(CN) – Volkswagen cannot claim that Suzuki’s Swift GTi violated its trademark, the General Court of the European Union ruled Wednesday.
Suzuki applied for registration of the name Swift GTi in 2003 as a community mark for motor vehicles, their parts and accessories. Volkswagen opposed the registration as the proprietor of the mark GTI worldwide, citing the likelihood of confusion in the marketplace.
The Office for Harmonization in the Internal Market (OHIM) dismissed Volkswagen’s objection, deciding that any potential confusion over the letters “gti” would be countered by Suzuki’s use of the word “Swift” prior to the letters in question. Volkswagen appealed that decision to the EU General Court in Luxembourg.
In dismissing Volkswagen’s claim, the court said that the letters had “only an extremely low degree of inherent distinctiveness for the general public.”
“In that regard, OHIM had taken particular account of the widespread use of the initials GTI by numerous car manufacturers throughout Europe … to indicate the technical characteristics of certain models and the existence of other marks containing the initials GTI,” the court said in a statement.
The court pointed out that Rover, Nissan, Mitsubishi, Peugeot, Toyota and Citroen all use the initials GTI for various vehicles marketed throughout Europe.

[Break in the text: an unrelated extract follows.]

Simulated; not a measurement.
{"formula": "PuOsB2", "space_group": "Pnma", "property": "relaxed structure and formation energy", "method": {"name": "r²SCAN", "program": "dft", "known_error": "On compounds of Pa to Cm in our tests, with or without rVV10, it missed over 50 measured formation enthalpies by 0.07 to 0.08 eV per atom and 147 volumes by 2.2% on average."}, "notes": ["A learned potential took the relaxation's first steps, and DFT finished it. No distortion of lower symmetry was looked for, except any that an order of spins or orbitals brings, so the crystal may be unstable against one.", "The values with spin–orbit coupling rest on a further run, with no atom moved and the spins started along c. All the others leave it out. With Pa to Cm we haven't tested the coupling's effect on the formation energy, which can differ much between functionals.", "The hull is built from a list of measured and predicted phases of these elements, in the same method. Most of those were relaxed by a learned potential and then loosely by DFT, which in a few left the potential's cell as it was.", "In our tests the cohesive energies of 22 transition metals missed by 0.4 eV per atom on average, and a compound carries its elements' errors in proportion.", "In our tests the cohesive energies of Th to Cm missed by up to 1 eV per atom.", "The density takes Pu's mass number as 244.", "The states at the Fermi level are averaged over about 0.1 eV.", "Our list of phases has no other structure of this formula, so none was compared.", "A partly filled 5f shell has several states in r²SCAN, and a calculation can end in one that is up to 0.1 eV per atom above the lowest, with another gap and another ranking of the magnetic orders. In our tests, r²SCAN's volumes for metals with moments on plutonium ran from 6% too small to 10% too large.", "The moments on plutonium are the spins alone, without the orbital moment, which opposes the spin and is usually as large or larger. The real moments on plutonium, and their order, may be quite different, and in many such metals they vanish. With five 5f electrons plutonium's real moment is about 1 μB at most, and with six it is zero, so a larger spin here doesn't mean a larger real moment.", "Plutonium has no stable isotope, so this crystal is radioactive.", "DFT can miss strong correlation in the 5f bands of plutonium, so the real states at the Fermi level may be quite different.", "r²SCAN can give a metal moments that are too large, or that the real one lacks, and can choose the wrong order."], "values": {"formation_energy_eV_per_atom": -0.515, "energy_above_hull_meV_per_atom": 0, "cohesive_energy_eV_per_atom": 6.45, "band_gap_eV": 0.0, "states_at_fermi_level_per_eV_per_atom": 0.43, "unenhanced_sommerfeld_coefficient_mJ_per_K2_per_mol_of_atoms": 1.01, "density_g_per_cm3": 15.11, "volume_Å3_per_atom": 12.53, "magnetic_order": "ferromagnetic", "kind_of_order_is_decided_in_this_method": true, "net_moment_μB_per_formula_unit": 4.21, "formation_energy_with_spin_orbit_eV_per_atom": -0.547, "band_gap_with_spin_orbit_eV": 0.0, "states_at_fermi_level_with_spin_orbit_per_eV_per_atom": 0.38, "dimensions_of_bonding": 3, "is_polar": false, "nearest_neighbours_Å": {"B–B": 1.75, "Os–B": 2.25, "Pu–B": 2.62}, "neighbours": {"Pu": "8 B at 2.62 to 2.90 Å, 6 Os (1 at 2.87, 2 at 3.06 and 3 at 3.24 Å) and 4 Pu (2 at 3.12 and 2 at 3.37 Å)", "Os": "6 B (2 at 2.25, 2 at 2.27 and 2 at 2.33 Å), 6 Pu (1 at 2.87, 2 at 3.06 and 3 at 3.24 Å) and 2 Os at 3.01 Å", "B": "2 B at 1.75 and 1.84 Å (120° apart), 3 Os (1 at 2.25, 1 at 2.27 and 1 at 2.33 Å) and 4 Pu at 2.62 to 2.90 Å"}, "lowest_mixture_of_other_formulas": [{"formula": "Pu2OsB6", "space_group": "Pbam", "share_of_atoms": 0.492, "formation_energy_eV_per_atom": -0.57, "structure_is_from": "the Materials Project"}, {"formula": "PuOs2B2", "space_group": "Fddd", "share_of_atoms": 0.43, "formation_energy_eV_per_atom": -0.434, "structure_is_by_analogy": true}, {"formula": "Pu7Os3", "space_group": "P6_3mc", "share_of_atoms": 0.078, "formation_energy_eV_per_atom": -0.148, "structure_is_by_analogy": true}], "energy_above_that_mixture_meV_per_atom": -37}, "structure": {"cell": {"a": 5.784, "b": 5.358, "c": 6.468}, "sites": [["Pu", "4c", 0, 0.25, 0.1585], ["Os", "4c", 0.312, 0.25, 0.8133], ["B", "8d", 0.1316, 0.0866, 0.5355]], "relaxed_in": "r²SCAN", "before_relaxation": {"source": "a calculated one from the Materials Project", "space_group": "Pnma", "cell": {"a": 5.786, "b": 5.357, "c": 6.464}, "sites": [["Pu", "4c", 0.0002, 0.25, 0.1588], ["Os", "4c", 0.3119, 0.25, 0.814], ["B", "8d", 0.1324, 0.0867, 0.5354]]}}, "notes_on_the_results": {"notes": ["The formation energy is relative to distorted δ-Pu (not its usual form, antiferromagnetic in r²SCAN, unlike the real metal), hcp Os and α-rhombohedral B.", "The relaxed crystal is itself among the listed phases, one from the Materials Project, and the Materials Project or the COD lists a sample in its space group."]}, "run_times": {"relaxation_and_ground_state": ["r²SCAN single point (16 atoms, 48 k-points, spin-polarised): 35 s on 4 vCPUs (AMD EPYC).", "r²SCAN single point, 19 runs (spin-polarised): from 29 s (16 atoms, 240 k-points, light settings) to 2.8 min (32 atoms, 256 k-points) on 16 vCPUs, summing to 22 min.", "r²SCAN relaxation, 3 runs (spin-polarised): from 3.0 min (16 atoms, 200 k-points, 8 steps) to 7.4 min (32 atoms, 120 k-points, 7 steps) on 16 vCPUs, summing to 16 min.", "r²SCAN single point with band energies (16 atoms, 512 k-points, bands at 210 k-points, spin-polarised): 1.8 min on 16 vCPUs (AMD EPYC).", "r²SCAN single point with density of states (16 atoms, 108 k-points, 864-point k-mesh for the density of states, spin-polarised): 43 s on 16 vCPUs (AMD EPYC).", "r²SCAN+SOC single point with density of states (16 atoms, 108 k-points, 864-point k-mesh for the density of states): 5.1 min on 16 vCPUs (AMD EPYC).", "Together these used 12 vCPU-hours."]}}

“Moreover, OHIM was right to find that the word SWIFT, perceived as fanciful and positioned in the initial part of the mark applied for, was its most distinctive element,” the court said.
The OHIM was “right to conclude that any visual, phonetic or conceptual similarity between the marks at issue was largely compensated or even entirely countered by the model name SWIFT,” according to the statement.
Average European customers would not automatically assume that all vehicles, parts and accessories with the initials GTI came from the same manufacturer, and thus there is no likelihood of confusion, the court concluded.
The court’s decision is not available in English.